The major themes of the release include pervasive virtualization, improved scalability and availability, increased power efficiency, and delivery of some of the latest software technologies. Now I will describe the highlights and noteworthy improvements in this RHEL 6 beta release.
- Comprehensive power management capabilities:
RedHat Enterprise Linux 6 is more focused on power consumption by improving the 'Time-keeping' within the kernel. It helps to transit the processors which don't have active tasks to idle state frequently. The result is cooler CPUs and greater power savings. The new monitoring tools like 'powertop' and tuning tools like 'tuned' are also worth mentioning.

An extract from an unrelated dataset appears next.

Relaxed structures: Y7Co2Te2

In Y7Co2Te2, one Te atom in 6 (8-fold site) was replaced by P, S or Se. All runs used one cell of 33 atoms, in which the atoms and the lattice relaxed.

Y7Co2Te2 (Imm2), relaxed in HSE06:
{"group": "Imm2", "cell": {"a": 3.83, "b": 15.721, "c": 9.6}, "sites": [["Co", "4d", 0, 0.2392, 0.0843], ["Te", "2a", 0, 0, 0.3383], ["Te", "2b", 0, 0.5, 0.2387], ["Y", "2a", 0, 0, 0.998], ["Y", "4d", 0, 0.1327, 0.5831], ["Y", "4d", 0, 0.3116, 0.3779], ["Y", "4d", 0, 0.3556, 0.7251]]}

P substituting for Te (8-fold site) in Y7Co2Te2 (Imm2), 1 in 6, relaxed in r2SCAN:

- Performance enhancements
A great deal of kernel performance enhancement is implemented in RHEL 6 beta. RHEL 6’s process scheduler is completely rewritten so that higher higher-priority processes will run with minimal interferences from low-priority processes. Also there are substantial range of multi-processor lock synchronization enhancements like elimination of unnecessary locking occurrences, replacement of many spin locks with sleep locks and implementation of more efficient locking primitives.

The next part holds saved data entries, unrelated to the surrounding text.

Relaxed structures: amorphous Zr89Y11 oxide

A learned potential made each cell by melting and quenching, and DFT then relaxed it at 0 K.

A cell of the glass, with its volume free (O68Y4Zr31), relaxed in r2SCAN+rVV10:
103
Lattice="10.9154 0 0 0 10.9154 0 0 0 10.9154" pbc="T T T"
O 7.263 9.792 0.132
O 6.767 4.291 0.336
O 8.147 7.349 0.416
O 4.779 9.562 0.378
O 1.49 4.451 0.774
Zr 3.25 5.579 0.768
O 10.369 2.241 0.85
Zr 8.31 2.89 0.929
Zr 6.338 8.048 0.954
O 2.552 10.89 1.238
Zr 0.584 0.573 1.274
O 9.21 4.812 1.316
O 5.096 6.256 1.253
O 2.632 7.788 1.3
O 9.754 10.298 1.391
O 7.016 1.331 1.528
Zr 3.559 1.842 1.614
O 4.174 3.773 1.848
Zr 3.7 9.506 2.19
Zr 5.922 4.784 2.39
O 1.802 2.174 2.527
O 5.275 8.393 2.742
O 4.597 0.489 2.789
O 7.51 3.592 2.773
Zr 1.037 4.066 2.811
O 10.901 5.889 2.812
O 2.597 5.675 2.877
Zr 1.32 7.449 2.882
O 7.241 6.345 3.085
O 7.357 9.768 3.232
O 0.334 0.158 3.341
Zr 9.395 10.075 3.348
Zr 6.644 0.76 3.404
Zr 8.942 5.183 3.395
O 10.511 8.359 3.493
O 10.182 3.45 3.58
O 2.249 9.289 3.556
O 8.643 1.037 3.955
O 5.061 4.842 4.262
Y 6.365 7.927 4.6
Zr 1.784 0.065 4.843
O 1.619 4.16 4.829
Zr 3.226 5.559 4.885
O 1.601 7.166 4.94
O 9.503 6.241 5.109
O 6.019 1.732 5.161
Zr 9.494 2.422 5.221
O 8.127 4.079 5.244
O 3.077 1.625 5.33
O 4.253 7.278 5.286
O 9.079 9.269 5.43
Zr 10.568 7.915 5.571
O 0.465 1.561 5.656
O 3.538 10.053 5.711
Y 5.933 3.753 6.042
O 6.366 9.743 5.965
O 0.994 9.556 6.187
O 7.047 6.482 6.342
Zr 1.919 2.811 6.367
O 3.658 4.241 6.418
Zr 2.906 8.336 6.414
Y 4.956 0.448 6.685
O 8.775 1.144 6.67
Zr 8.841 5.33 6.879
O 9.95 3.594 7.017
Zr 8.048 10.104 7.059
O 2.252 6.393 7.267
O 10.361 6.974 7.39
O 2.294 0.954 7.737
O 7.391 3.637 7.815
O 4.515 8.154 7.802
O 4.884 2.489 8.038
O 5.423 5.251 8.224
Zr 6.454 7.167 8.187
O 9.807 9.992 8.245
O 6.911 0.422 8.307
Zr 3.417 5.093 8.337
Zr 8.754 2.22 8.397
O 2.086 3.455 8.439
Zr 0.7 10.718 8.436
O 7.667 8.686 8.454
O 1.999 8.874 8.542
O 8.111 5.975 8.794
O 10.723 1.709 8.881
Zr 0.881 7.018 8.85
O 4.351 10.731 9.044
Zr 3.359 1.819 9.249
O 0.235 5.221 9.441
Zr 6.014 3.675 9.522
Zr 3.845 8.694 9.641
O 2.833 6.591 9.823
O 9.277 3.685 9.954
O 5.534 7.546 10.026
O 7.416 2.04 10.051
Zr 0.461 3.301 10.132
O 4.011 4.204 10.119
Zr 6.158 0.287 10.255
O 10.567 7.503 10.36
Y 9.278 9.258 10.376
O 0.514 10.406 10.361
Zr 9.254 5.838 10.502
O 4.798 1.782 10.787
O 2.017 1.97 10.761

A cell of the glass, with its volume free (O68Y4Zr31), relaxed in r2SCAN+rVV10:
103
Lattice="10.7608 0 0 0 10.7608 0 0 0 10.7608" pbc="T T T"
Zr 10.751 3.848 0.028
O 0.908 0.225 0.402
O 8.735 0.157 0.368
O 6.763 2.045 0.351
Zr 8.936 6.885 0.385
Zr 2.67 9.686 0.523
Zr 3.335 3.541 0.72
Zr 6.586 4.086 0.912
O 2.325 7.716 0.899
O 3.78 1.582 1.031
O 10.424 8.154 1
O 4.697 10.06 1.193
O 5.05 6.904 1.279
O 9.748 2.811 1.408
O 8.06 5.306 1.369
O 10.563 5.552 1.407
Zr 6.277 8.587 1.581
O 1.518 3.222 1.724
Zr 7.771 1.224 2.08
O 4.945 3.856 2.128
O 2.869 5.383 2.056
O 8.101 7.743 2.255
Zr 1.139 6.989 2.447
O 2.259 10.272 2.427
Y 0.719 1.244 2.47
O 7.286 10.08 2.563
O 7.58 3.22 2.725
Zr 9.361 4.42 2.822
Zr 4.105 0.46 2.882
O 5.862 1.354 3.059
O 9.427 0.565 3.164
Zr 4.551 6.319 3.193
O 5.242 8.359 3.39
O 2.919 2.057 3.642
Zr 2.178 4.034 3.587
O 0.04 8.387 3.562
Zr 8.862 9.131 3.602
O 0.557 5.312 3.736
O 6.351 5.508 3.943
O 2.675 7.221 3.857
O 10.375 2.969 4.034
Y 5.795 3.299 4.205
O 3.889 4.73 4.455
O 8.827 5.103 4.656
O 0.888 0.773 4.843
O 3.564 10.466 4.787
O 8.327 7.935 5.147
Zr 9.583 1.523 5.239
Y 1.259 9.259 5.218
O 7.529 1.89 5.296
Zr 4.883 8.904 5.382
O 6.489 10.045 5.4
O 9.485 10.206 5.439
O 1.752 3.646 5.587
Zr 2.64 1.467 5.728
Zr 10.624 4.677 5.729
Zr 7.303 6.203 5.673
O 5.235 6.925 5.672
O 4.691 1.975 5.915
Y 3.131 6.127 6.09
O 0.962 6.297 6.223
O 3.005 8.296 6.251
Zr 6.331 0.903 6.535
O 9.57 3.031 6.666
O 6.895 4.602 7.024
O 9.246 5.937 7.047
O 0.028 8.485 6.986
Zr 8.837 8.989 6.956
O 2.006 10.523 7.111
O 7.234 7.758 7.434
O 1.958 2.091 7.545
O 3.803 4.59 7.476
O 4.919 9.556 7.507
O 7.892 10.714 7.65
O 0.401 4.575 8.004
Zr 0.21 6.784 8.142
Zr 2.953 8.994 8.142
Zr 8.727 4.314 8.222
O 6.377 1.996 8.448
Zr 2.207 3.843 8.403
O 2.271 6.959 8.539
Zr 5.482 4.289 8.576
O 10.092 0.264 8.813
O 5.124 6.502 8.831
Zr 1.302 0.754 8.935
Zr 6.047 8.366 8.898
O 9.51 8.121 9.202
Zr 8.124 1.071 9.393
O 3.264 0.134 9.517
O 4.071 2.831 9.462
O 9.298 2.805 9.515
O 1.346 9.3 9.486
O 7.208 4.488 9.667
O 9.757 5.524 9.733
O 6.38 10.364 9.808
O 1.362 2.579 9.934
O 4.076 8.513 9.9
Zr 4.993 1.031 10.153
O 2.204 4.909 10.253
Zr 3.652 6.534 10.419
Zr 10.224 9.649 10.424
O 4.853 4.791 10.604
O 7.173 7.846 10.578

- Scalability enhancements
Now a days high end servers with 64 CPUs and 2TB of memory in a 5U rack mount form factor are available. These systems and their successors are approaching the scalability limits of Red Hat Enterprise Linux 5. A primary feature of Red Hat Enterprise Linux 6 is that it is designed to provide the scalability to handle systems well into the future. Capabilities range from optimized support for large CPU counts and memory configurations to the ability to handle an increased number of system-interconnect buses and peripherals.
- Security features
Centralized management of identity and authentication is provided by a new service called System Security Services Daemon (SSSD). SELinux sandbox feature is also implemented in RedHat Enterprise Linux 6 beta.
- Resource management
With the RHEL 6 beta allows fine grained allocation management and control of hardware resources. It is made possible by addition of a new framework called Control Groups or cgroups. cgroups work at the process group level and can be used to manage resources ranging from CPU, memory, network and disk I/O for applications. This framework is also used to manage virtual guests.
Another important pint in this release is that RedHat has dropped Xen. However RHEL 6 is build with integrated KVM based virtualization.
- Storage & Filesystem
Fiber Channel over Ethernet ( FCoE ) and iSCSI protocol based network block storage devices are supported in RHEL 6. This release also includes ext4 and XFS filesystems. NFS has been updated to version 4, which includes support for IPv6.